US cattle on feed exceeds market forecast
27 June 2018
The latest United States Department of Agriculture (USDA) cattle on feed results show a larger than expected number of feedlot placements in May, bringing the total supply of cattle on feed at June 1 to 11.55 million head, 4.1% higher than year ago levels.
This is the highest 1 June inventory since the USDA report began in 1996 and accounts for the eighteenth straight month of year-on-year increases.
Industry consensus prior to the report’s release was that reduced placements compared to year-ago levels would cap the potential of significantly higher inventories, and that the expectation for higher marketings would also limit any upside for cattle on feed numbers.
At 2.01 million head, marketings in May were up 5.4%, modestly higher than forecast. Strong US processor margins have helped sustain the current marketing levels, however given where feedlot inventories sit, July and August marketings will be critical to ensure feedlots stay current.
US feedlots placed 2.1 million cattle on feed in May, 0.2% higher year-on-year, industry estimates were expecting a decline of between 4-5%. Deteriorating drought conditions –which continue to enhance the prospect of a US herd liquidation – have driven more light cattle into feedlots. However, larger feeder cattle imports from both Canada and Mexico supported the increase.
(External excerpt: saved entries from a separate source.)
DFT results

When a neutral F vacancy (site 3 of 3) in AgHgF6 (P-1) (32-atom cell, from the pure elements) is calculated with HSE06 (remark: doubtful: it includes the strain energy of another functional's geometry), the E<sub>f</sub> is -0.46 eV.
We ran PET-MAD-S 1.6 (machine-learned potential) on a neutral Ge-on-C antisite (site 1 of 3) in Ge8Si5C3 (Cm) (48-atom cell, from the pure elements) and found that its E<sub>f</sub> is -1.55 eV.
When neutral antisite As on the P sublattice (site 5 of 6) in triclinic ordered Ga<sub>0.5</sub>Al<sub>0.5</sub>P<sub>0.75</sub>As<sub>0.25</sub> (P1) (supercell size: 32 atoms, reference: pure elements) is calculated with PBEsol, the E<sub>f</sub> is 0.27 eV.
We ran LDA on a neutral native Al interstitial in orthorhombic Ca<sub>4</sub>Al<sub>3</sub>Si (Pmm2) (supercell size: 32 atoms, reference: pure elements) (remark: doubtful: it includes the strain energy of another functional's geometry) and found that its E<sub>f</sub> is 0.22 eV.
We ran r²SCAN on a neutral Ni vacancy (site 2 of 2) in hexagonal PtNi<sub>6</sub>Sn (P-6m2) (supercell size: 24 atoms, reference: pure elements) and found that its E<sub>f</sub> is 0.80 eV.
We ran LDA on a neutral native Te interstitial in trigonal InGeGaTe<sub>3</sub> (P3m1) (supercell size: 24 atoms, reference: pure elements) (remark: doubtful: it includes the strain energy of another functional's geometry) and found that its E<sub>f</sub> is 2.48 eV.
When neutral antisite N on the C sublattice in monoclinic Hf<sub>2</sub>Nb<sub>2</sub>CN<sub>3</sub> (P2/m) (supercell size: 32 atoms, reference: pure elements) is calculated with HSE06 (remark: doubtful: it includes the strain energy of another functional's geometry), the E<sub>f</sub> is -1.59 eV.
We ran r²SCAN on a neutral F vacancy (4-fold site) in trigonal CsRbTeF<sub>6</sub> (P3) (supercell size: 27 atoms, reference: pure elements) and found that its E<sub>f</sub> is 4.22 eV.
When a neutral N interstitial in RuPdSi4 (R-3m) (24-atom cell, from the pure elements) is calculated with r²SCAN, the E<sub>f</sub> is -0.02 eV.
When neutral antisite Se on the Hg sublattice (site 3 of 3) in trigonal Cd<sub>2</sub>Hg<sub>3</sub>ZnSe<sub>6</sub> (P3m1) (supercell size: 36 atoms, reference: pure elements) is calculated with HSE06 (remark: doubtful: it includes the strain energy of another functional's geometry), the E<sub>f</sub> is 2.09 eV.
We ran r2SCAN+D3(BJ) on a neutral native O interstitial in monoclinic CaH<sub>2</sub>ZnSiO<sub>5</sub> (Cc) (supercell size: 40 atoms, reference: pure elements) (remark: doubtful: it includes the strain energy of another functional's geometry) and found that its E<sub>f</sub> is 1.35 eV.
When a neutral N interstitial in In3Ga5N8 (Pm) (32-atom cell, from the pure elements) is calculated with r²SCAN, the E<sub>f</sub> is 3.71 eV.
When neutral antisite Sc on the Ge sublattice in tetragonal ScZn<sub>2</sub>Ge (P4/mmm) (supercell size: 32 atoms, reference: pure elements) is calculated with HSE06 (remark: doubtful: it includes the strain energy of another functional's geometry), the E<sub>f</sub> is 2.04 eV.
When neutral antisite Ir on the La sublattice in tetragonal La<sub>2</sub>IrAu<sub>3</sub>Al<sub>4</sub> (P-4m2) (supercell size: 30 atoms, reference: pure elements) is calculated with PET-MAD-S 1.6 (machine-learned potential), the E<sub>f</sub> is 4.20 eV.
We ran MACE-MPA-0+D3(BJ) (machine-learned potential) on a neutral native In interstitial in rhombohedral CsYIn<sub>2</sub>Br<sub>6</sub> (R3) (supercell size: 30 atoms, reference: pure elements) and found that its E<sub>f</sub> is 0.57 eV.
When a neutral Rb vacancy (7-fold site) in triclinic RbMnO<sub>2</sub> (P-1) (supercell size: 24 atoms, reference: pure elements) is calculated with HSE06 (remark: not the ground state), the E<sub>f</sub> is 2.38 eV.
When neutral antisite S on the Se sublattice (site 3 of 3) in monoclinic ordered InTe<sub>0.375</sub>Se<sub>0.375</sub>S<sub>0.25</sub> (Pm) (supercell size: 32 atoms, reference: pure elements) is calculated with BEEF-vdW (remark: doubtful: it includes the strain energy of another functional's geometry), the E<sub>f</sub> is -0.18 eV.
We ran r²SCAN on neutral interstitial Ar in tetragonal Ba<sub>2</sub>Mg<sub>4</sub>Sn<sub>3</sub>Sb (P-4m2) (supercell size: 30 atoms, reference: pure elements) and found that its E<sub>f</sub> is 3.80 eV.
When a neutral Sb vacancy (site 1 of 3) in orthorhombic InGa<sub>5</sub>As<sub>3</sub>Sb<sub>3</sub> (Pmm2) (supercell size: 24 atoms, reference: pure elements) is calculated with PET-OMAD-S (machine-learned potential), the E<sub>f</sub> is 1.77 eV.
When neutral antisite Ge on the Te sublattice (next to 3 Ag and 3 Sb) in rhombohedral Ag<sub>4</sub>GeSb<sub>3</sub>Te<sub>8</sub> (R-3m) (supercell size: 32 atoms, reference: pure elements) is calculated with r²SCAN, the E<sub>f</sub> is 1.13 eV.
When a neutral native As interstitial in monoclinic ordered Ga<sub>0.25</sub>Al<sub>0.75</sub>As (Cm) (supercell size: 32 atoms, reference: pure elements) is calculated with PBEsol (remark: doubtful), the E<sub>f</sub> is 3.18 eV.
When a neutral Co vacancy (next to 10 Co and 2 Ir) in cubic IrCo<sub>7</sub> (Fm-3m) (supercell size: 32 atoms, chemical potential limit: Ir-rich) is calculated with HSE06 (remark: doubtful: it includes the strain energy of another functional's geometry), the E<sub>f</sub> is 1.55 eV.
We ran HSE06 on a neutral Au vacancy (10-fold site) in Au4Ag7 (P-6m2) (33-atom cell, Au-rich) (remark: doubtful: it includes the strain energy of another functional's geometry) and found that its E<sub>f</sub> is 0.70 eV.
When a neutral Se vacancy (site 3 of 6) in trigonal ordered WSe<sub>1.5</sub>Te<sub>0.5</sub> (P3m1) (supercell size: 36 atoms, reference: pure elements) is calculated with r2SCAN+rVV10, the E<sub>f</sub> is 3.56 eV.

Steiner Consulting Group reported imports of Canadian feeder cattle in May, close to 300% higher compared to last year.
US beef production is on course to exceed 12.3 million tonnes in 2018, according to the latest USDA projections. This actually represents a downwards revision from the May projection (12.5 million tonnes), as lighter carcase weights are expected to offset the higher, second quarter slaughter levels. However, the aforementioned supply of cattle on feed continues to support the year-on-year forecasts for growing US beef production.
Cold storage implications
The latest USDA cold storage report indicates that, as at 31 May 2018, total frozen red meat inventories in the US were 9% higher year-on-year. Frozen beef inventories, however, were up 13% year-on-year, at approximately 211,000 tonnes. An increase in US beef production lends itself to an increase in overall cold storage inventories, but the impact on cattle prices heading into the middle of US summer looks set to be negligible. The reason being US beef exports have surged in recent months and robust export demand sees a need for more beef to be transferred into cold storage before being shipped overseas.
The US futures market fell by the permissible limit off the back of the USDA cattle on feed report. Escalating international trade dynamics have also been a prominent factor unsettling most commodity markets in recent days.
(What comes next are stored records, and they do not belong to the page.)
When H-phase Ti2AlC is calculated with SevenNet-0 (machine-learned potential), the volume is 14.0 Å³ per atom.
We ran r²SCAN on body-centered tetragonal indium (at 1 GPa) and found that its volume is 25.7 Å³ per atom. Experiment gives In (I4/mmm) at ambient pressure a volume of 26.02 Å³/atom (diffraction).
When WC-type niobium mononitride is calculated with PET-OMAD-S (machine-learned potential), the volume is 10.7 Å³ per atom. In the lab, it shows a volume of 10.44 Å³/atom (diffraction).
When ScAgSn (F-43m, cubic) is calculated with rSCAN, the volume is 22.7 Å³ per atom. When ScAgSn (P-62m) is measured, the volume is 20.94 Å³/atom (293 K, diffraction).
We ran PW91 on C15 HfW2 and found that its volume is 18.5 Å³ per atom. In the lab, it shows a volume of 18.16 Å³/atom (diffraction).
When CoAl3 (P4/mmm, tetragonal) is calculated with EAM (force field), the volume is 15.2 Å³ per atom.
We ran MACE-MPA-0 (machine-learned potential) on NaCl-type strontium sulphide (-1% uniaxial strain along [001]) and found that its volume is 27.6 Å³ per atom. When unstrained SrS (Fm-3m) is measured, the volume is 27.14 Å³/atom (diffraction).
When CaRu2P2 (I4/mmm) is calculated with GGA-PBE, the volume is 16.3 Å³ per atom.
When Ta3Ru2Al (P4/mmm, tetragonal) is calculated with LDA, the volume is 15.6 Å³ per atom.
We ran PET-OMAD-S (machine-learned potential) on CsInSe2 (I4/mcm, tetragonal) and found that its volume is 32.2 Å³ per atom.
When Ti2NbCN2 (I4/mmm) is calculated with PET-MAD-S 1.6 (machine-learned potential), the volume is 10.2 Å³ per atom.
When LaYNb2O8 (C2, monoclinic) is calculated with PET-OMAD-S (machine-learned potential), the volume is 13.0 Å³ per atom.
We ran r2SCAN+D3(BJ) on rock salt sodium bromide (-1% uniaxial strain along [001]) and found that its volume is 25.4 Å³ per atom. As measured, unstrained NaBr (Fm-3m) has a volume of 26.65 Å³/atom (305 K, diffraction).
We ran PET-OMat-S (machine-learned potential) on AlBNP (P3m1, trigonal) (-0.5% uniaxial strain along [11-20]) and found that its volume is 11.6 Å³ per atom.
When wurtzite cadmium telluride (P6_3mc, hexagonal) is calculated with Stillinger-Weber (force field), the volume is 34.4 Å³ per atom. In experiments on CdTe (F-43m), the volume is 34.01 Å³/atom (diffraction).
We ran GGA-PBE on Zn2SSe (P-4m2) (-1% biaxial strain in the (001) plane) and found that its volume is 22.2 Å³ per atom.
When B2 Mo0.5W0.5 (Pm-3m, cubic) is calculated with rev-vdW-DF2, the volume is 15.9 Å³ per atom.
When fcc palladium is calculated with GGA-PBE, the volume is 15.5 Å³ per atom. In the lab, it shows a volume of 14.75 Å³/atom (diffraction).
When wurtzite boron phosphide (+1.6% biaxial strain in the (11-20) plane) is calculated with GGA-PBEsol, the volume is 11.9 Å³ per atom. Experiment gives unstrained BP (F-43m) a volume of 11.68 Å³/atom (diffraction).
When ordered Sn0.25Si0.75 (P-4m2, tetragonal) (+0.75% biaxial strain in the (001) plane) is calculated with PET-OMat-S (machine-learned potential), the volume is 24.0 Å³ per atom.
We ran GGA-PBEsol on HfTi2CN2 (P-3m1, trigonal) and found that its volume is 10.3 Å³ per atom.
We ran r²SCAN on fcc barium metal and found that its volume is 66.6 Å³ per atom. Experimentally, Ba (Im-3m) has a volume of 63.44 Å³/atom (300 K, diffraction).
When molybdenum phosphide (P-6m2, hexagonal) is calculated with PET-OMAD-S (machine-learned potential), the volume is 14.1 Å³ per atom. Experimentally, MoP (P-6m2) has a volume of 14.35 Å³/atom (diffraction).
When AlB2-type scandium diboride (P6/mmm, hexagonal) (at 20 GPa) is calculated with PET-OMAD-S (machine-learned potential), the volume is 8.9 Å³ per atom. Experimentally, ScB2 (P6/mmm) at ambient pressure has a volume of 10.08 Å³/atom (diffraction).
We ran r2SCAN+rVV10 on C (R-3m) (-2% biaxial strain in the (0001) plane) and found that its volume is 8.6 Å³ per atom. In experiments on unstrained C (Fd-3m), the volume is 5.67 Å³/atom (diffraction).
When HfPtSi (F-43m, cubic) (+2.4% biaxial strain in the (001) plane) is calculated with GGA-PBEsol, the volume is 18.8 Å³ per atom. As measured, unstrained HfPtSi (Pnma) has a volume of 15.91 Å³/atom (diffraction).
We ran r²SCAN on α-sodium cobalt oxide (+0.5% biaxial strain in the (0001) plane) and found that its volume is 9.3 Å³ per atom.
When LiMgAs (F-43m) is calculated with MS2, the volume is 19.5 Å³ per atom.
We ran LDA on δ-TiH2 (Fm-3m) (-3% biaxial strain in the (001) plane) and found that its volume is 6.8 Å³ per atom. Experiment gives unstrained TiH2 (Fm-3m) a volume of 7.42 Å³/atom (diffraction).
When GeSi7 (I-42m) is calculated with SevenNet-0 (machine-learned potential), the volume is 20.8 Å³ per atom.
We ran CHGNet 0.3.0 (machine-learned potential) on hcp strontium and found that its volume is 54.8 Å³ per atom. Experiment gives Sr (Fm-3m) a volume of 56.32 Å³/atom (diffraction).
We ran MEAM (force field) on L1₁-ordered PtCu (+3% biaxial strain in the (0001) plane) and found that its volume is 14.1 Å³ per atom.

High inventories of cattle on feed would suggest cattle prices are unlikely to see any moves higher, certainly from a supply perspective. Therefore, how US demand tracks through the summer months will be critical.
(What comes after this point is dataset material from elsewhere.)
DFT results

Cd3Mg3S4Se2 (P3m1) | DFT (LDA) | average electron effective mass: 0.15 m0
YSc2InN4 (I-4m2), (100) surface, 11.6 Å film | DFT-HSE06 | calculated bandgap energy: 1.96 eV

However, with the prospect of lower US cattle prices – evidenced with August live cattle futures displaying a 5% discount – Australian cattle prices could follow suit as the correlation between the two markets settles closer to longer-term averages.
Historically, US cattle prices have carried approximately a 20% premium to the Australian equivalent. For the calendar year-to-date the US choice fed steer has averaged a 29% premium when compared to the Australian heavy steer, however when looking at the month of June in isolation the premium sits at 21%.
Therefore, applying the same 5% discount to the Australian heavy steer, currently averaging 204.76US¢/kg live weight (lwt), the aforementioned indicator would return an average price of 194.52 US¢/kg lwt in August. How the season plays out until then will be a pivotal factor and any decent rainfall will see Australian cattle prices trending higher. Global trade tensions will present another major curve ball.
US imported beef market highlights for the week ending 23rd June:
- Fed cattle slaughter last week was 532,000 head, 3.5% higher than last year and the highest in more than 5 years.
- Lower ground beef demand and higher supplies have caused the price of 50CL beef trimmings to decline 32% since May 1.
- Beef imports from grinding beef supplying countries in the last four weeks are up 23% compared to the same period last year and 40% higher than March and early April levels.